For other operators like ORDER BY and FILTER, we should firstly search the orderable attributes, like numeric literals(xsd:integers and xsd:double).

Remote Server

This week, I’ve also got the support of computation from our community. Although it’s just a CPU server, it has 96 GB of RAM and at least, it could train or fine-tune the GloVe model as the co-occurrence matrix would consume a lot of memory. In plus, the download speed is not so fast (~50kb/s).

Issue of vocabulary building

Again, I’ve encountered the issue of inconsistency between the vocabulary and embeddings.
Examples of inconsistency between vocab and embed:

build_vocab.py “RKDartists” -> “RK” and “Dartists”
“EntrezGene” -> “Entrez” and “Gene”

Glove_finetune.py “RKDartists” -> “rkdartists”
“EntrezGene” -> “entrezgene”

The file vocab.en is generated by build_vocab.py using learn.preprocessing.VocabularyProcessor of TensorFlow.contrib, whereas Embeddings are trained with GloVe with simple tokenization and normalisation. As the file build_vocab.py is part of NSpM, I didn’t change it last time and just remove those which don’t appear in the embeddings from vocab.en, but this time, it seems to affect the training, the BLEU score only reaches 55 around 40000 steps(until wrote this line).

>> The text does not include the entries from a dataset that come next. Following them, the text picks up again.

IrI2Br (space group C2/m) by r²SCAN+rVV10 -> ⟨q$_{Bader}$⟩(Ir) 0.33 e, ⟨q$_{Bader}$⟩(I) -0.02 e, ⟨q$_{Bader}$⟩(Br) -0.29 e
Zn$_{6}$Ga$_{5}$ intermetallic (space group C2/m) by DFT-r2SCAN -> ⟨q$_{Bader}$⟩(Zn) 0.00 e, ⟨q$_{Bader}$⟩(Ga) 0.00 e
calcium gold oxide CaAu$_{2}$O$_{4}$ (space group I4$_{1}$/a) by DFT-r2SCAN -> ⟨q$_{Bader}$⟩(Ca) 1.65 e, ⟨q$_{Bader}$⟩(Au) 1.14 e, ⟨q$_{Bader}$⟩(O) -0.98 e
Yb4Os6O19 (space group I23) by DFT-r2SCAN -> ⟨q$_{Bader}$⟩(Yb) 2.08 e, ⟨q$_{Bader}$⟩(Os) 2.14 e, ⟨q$_{Bader}$⟩(O) -1.11 e
magnesium nickel palladium fluoride MgNiPdF$_{6}$ (space group P4$_{2}$nm) by r²SCAN+U -> ⟨q$_{Bader}$⟩(Mg) 1.80 e, ⟨q$_{Bader}$⟩(Ni) 1.51 e, ⟨q$_{Bader}$⟩(Pd) 1.34 e, ⟨q$_{Bader}$⟩(F) -0.77 e
cesium sodium phosphide Cs$_{2}$NaP$_{7}$ (space group P2$_{1}$/c) by r²SCAN+rVV10 -> ⟨q$_{Bader}$⟩(Cs) 0.79 e, ⟨q$_{Bader}$⟩(Na) 0.84 e, ⟨q$_{Bader}$⟩(P) -0.35 e
Ca2Ag4Ga5 (space group Immm) by DFT-r2SCAN -> ⟨q$_{Bader}$⟩(Ca) 1.40 e, ⟨q$_{Bader}$⟩(Ag) -0.51 e, ⟨q$_{Bader}$⟩(Ga) -0.15 e
Rb$_{2}$GeTe$_{2}$Se (space group C2/m) by r²SCAN+rVV10 -> ⟨q$_{Bader}$⟩(Rb) 0.80 e, ⟨q$_{Bader}$⟩(Ge) 0.71 e, ⟨q$_{Bader}$⟩(Te) -0.76 e, ⟨q$_{Bader}$⟩(Se) -0.79 e
double perovskite IrMgNd$_{2}$O$_{6}$ by DFT-r2SCAN -> ⟨q$_{Bader}$⟩(Nd) 2.21 e, ⟨q$_{Bader}$⟩(Mg) 1.76 e, ⟨q$_{Bader}$⟩(Ir) 1.69 e, ⟨q$_{Bader}$⟩(O) -1.31 e
RuLaPF (space group P4/nmm) by DFT-r2SCAN -> ⟨q$_{Bader}$⟩(La) 1.87 e, ⟨q$_{Bader}$⟩(Ru) -0.27 e, ⟨q$_{Bader}$⟩(P) -0.75 e, ⟨q$_{Bader}$⟩(F) -0.85 e
BaAg$_{4}$Al$_{4}$ intermetallic (space group P4$_{2}$/nmc) by DFT-r2SCAN -> ⟨q$_{Bader}$⟩(Ba) 1.24 e, ⟨q$_{Bader}$⟩(Ag) -1.23 e, ⟨q$_{Bader}$⟩(Al) 0.92 e
ordered ZrSb$_{0.5}$P$_{0.5}$ (space group P6$_{3}$/mmc) by DFT-r2SCAN -> ⟨q$_{Bader}$⟩(Zr) 1.59 e, ⟨q$_{Bader}$⟩(Sb) -1.27 e, ⟨q$_{Bader}$⟩(P) -1.91 e
calcium platinum zinc silicide Ca$_{2}$Pt$_{3}$ZnSi$_{4}$ (space group P$\bar{4}$m2) by DFT-r2SCAN -> ⟨q$_{Bader}$⟩(Ca) 1.42 e, ⟨q$_{Bader}$⟩(Pt) -1.90 e, ⟨q$_{Bader}$⟩(Zn) 0.17 e, ⟨q$_{Bader}$⟩(Si) 0.68 e
lead indium chloride PbIn$_{2}$Cl$_{4}$ (space group Pbam) by r²SCAN+rVV10 -> ⟨q$_{Bader}$⟩(Pb) 1.32 e, ⟨q$_{Bader}$⟩(In) 0.79 e, ⟨q$_{Bader}$⟩(Cl) -0.73 e
V (space group Pmma) by DFT-r2SCAN -> ⟨q$_{Bader}$⟩(V) 0.00 e
potassium yttrium manganese sulfide KYMnS$_{3}$ (space group Cmcm) by r²SCAN+rVV10 -> ⟨q$_{Bader}$⟩(K) 0.84 e, ⟨q$_{Bader}$⟩(Y) 2.01 e, ⟨q$_{Bader}$⟩(Mn) 1.10 e, ⟨q$_{Bader}$⟩(S) -1.32 e
Ra3SrBi2O9 (space group P-3m1) by DFT-r2SCAN -> ⟨q$_{Bader}$⟩(Ra) 1.64 e, ⟨q$_{Bader}$⟩(Sr) 1.59 e, ⟨q$_{Bader}$⟩(Bi) 2.54 e, ⟨q$_{Bader}$⟩(O) -1.29 e
Rh2TiSb (space group I4/mmm) by DFT-r2SCAN -> ⟨q$_{Bader}$⟩(Rh) -0.72 e, ⟨q$_{Bader}$⟩(Ti) 1.44 e, ⟨q$_{Bader}$⟩(Sb) 0.01 e
KLiMoCl6 (space group Cc) by r²SCAN+U+rVV10 -> ⟨q$_{Bader}$⟩(K) 0.88 e, ⟨q$_{Bader}$⟩(Li) 0.91 e, ⟨q$_{Bader}$⟩(Mo) 2.03 e, ⟨q$_{Bader}$⟩(Cl) -0.64 e
La3TiAl8 (space group R3m) by DFT-r2SCAN -> ⟨q$_{Bader}$⟩(La) 1.06 e, ⟨q$_{Bader}$⟩(Ti) 0.90 e, ⟨q$_{Bader}$⟩(Al) -0.51 e
Cr$_{2}$CuO$_{4}$H (space group P$\bar{6}$m2) by r²SCAN+U -> ⟨q$_{Bader}$⟩(Cu) 0.60 e, ⟨q$_{Bader}$⟩(Cr) 1.86 e, ⟨q$_{Bader}$⟩(O) -1.24 e, ⟨q$_{Bader}$⟩(H) 0.65 e
lanthanum scandium zirconium phosphide La$_{2}$ScZrP$_{4}$ (space group P2/m) by DFT-r2SCAN -> ⟨q$_{Bader}$⟩(La) 1.62 e, ⟨q$_{Bader}$⟩(Sc) 1.72 e, ⟨q$_{Bader}$⟩(Zr) 1.87 e, ⟨q$_{Bader}$⟩(P) -1.70 e
rock-salt HoTe (space group Fm$\bar{3}$m) by r²SCAN+rVV10 -> ⟨q$_{Bader}$⟩(Ho) 1.54 e, ⟨q$_{Bader}$⟩(Te) -1.54 e
HfRhPdPt intermetallic (space group Pmmm) by DFT-r2SCAN -> ⟨q$_{Bader}$⟩(Hf) 1.87 e, ⟨q$_{Bader}$⟩(Rh) -0.50 e, ⟨q$_{Bader}$⟩(Pd) -0.45 e, ⟨q$_{Bader}$⟩(Pt) -0.92 e
vanadium platinum silicide VPtSi (space group Pnma) by DFT-r2SCAN -> ⟨q$_{Bader}$⟩(V) 1.15 e, ⟨q$_{Bader}$⟩(Pt) -1.78 e, ⟨q$_{Bader}$⟩(Si) 0.63 e
Cs$_{4}$PaO$_{11}$C$_{3}$ (space group C2/c) by DFT-r2SCAN -> ⟨q$_{Bader}$⟩(Cs) 0.90 e, ⟨q$_{Bader}$⟩(Pa) 2.99 e, ⟨q$_{Bader}$⟩(C) 2.33 e, ⟨q$_{Bader}$⟩(O) -1.24 e
manganese gold bromide MnAu$_{2}$Br$_{6}$ (space group C2/c) by r²SCAN+U+rVV10 -> ⟨q$_{Bader}$⟩(Mn) 1.36 e, ⟨q$_{Bader}$⟩(Au) 0.39 e, ⟨q$_{Bader}$⟩(Br) -0.36 e
K2AgTaSe4 (space group Fddd) by r²SCAN+rVV10 -> ⟨q$_{Bader}$⟩(K) 0.84 e, ⟨q$_{Bader}$⟩(Ag) 0.21 e, ⟨q$_{Bader}$⟩(Ta) 1.76 e, ⟨q$_{Bader}$⟩(Se) -0.91 e
monoclinic Cr$_{2}$NaK$_{3}$O$_{8}$ by DFT-r2SCAN -> ⟨q$_{Bader}$⟩(K) 0.88 e, ⟨q$_{Bader}$⟩(Na) 0.89 e, ⟨q$_{Bader}$⟩(Cr) 2.17 e, ⟨q$_{Bader}$⟩(O) -0.98 e
NaAlSe$_{2}$O$_{8}$ (space group C2/m) by DFT-r2SCAN -> ⟨q$_{Bader}$⟩(Na) 0.91 e, ⟨q$_{Bader}$⟩(Al) 2.62 e, ⟨q$_{Bader}$⟩(Se) 3.04 e, ⟨q$_{Bader}$⟩(O) -1.20 e
LiRhGa2 (space group Fm-3m) by DFT-r2SCAN -> ⟨q$_{Bader}$⟩(Li) 0.85 e, ⟨q$_{Bader}$⟩(Rh) -1.21 e, ⟨q$_{Bader}$⟩(Ga) 0.18 e
Zn2NiTeO6 (space group C2/c) by r²SCAN+U -> ⟨q$_{Bader}$⟩(Zn) 1.39 e, ⟨q$_{Bader}$⟩(Ni) 1.29 e, ⟨q$_{Bader}$⟩(Te) 3.40 e, ⟨q$_{Bader}$⟩(O) -1.25 e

So I decided to use my own vocab instead of build_vocab.py and we would see if that could help with the BLEU score.

Figure BLEU score till 100k training steps
The precision of the translation is 0.895 (25355/28316), using diff -U 0 test.sparql output_test | grep ^@ | wc -l. The precision here means that 25355 queries are correctly translated among 28316 queries in test set.
We could see that BLEU score is much lower than last time but precision remains acceptable. The low BLEU score could be due to the inconsistency, and I’m training another consistent model so that we would see the difference.

Conclusion

This week I’ve finished many small tasks. I was going to try to fine-tune a Sentence-BERT model with the sentence representation and similarity problems, but as we have a much faster USE model and we are going to annotate our own corpus, I just stopped to handle other small issues mentioned above.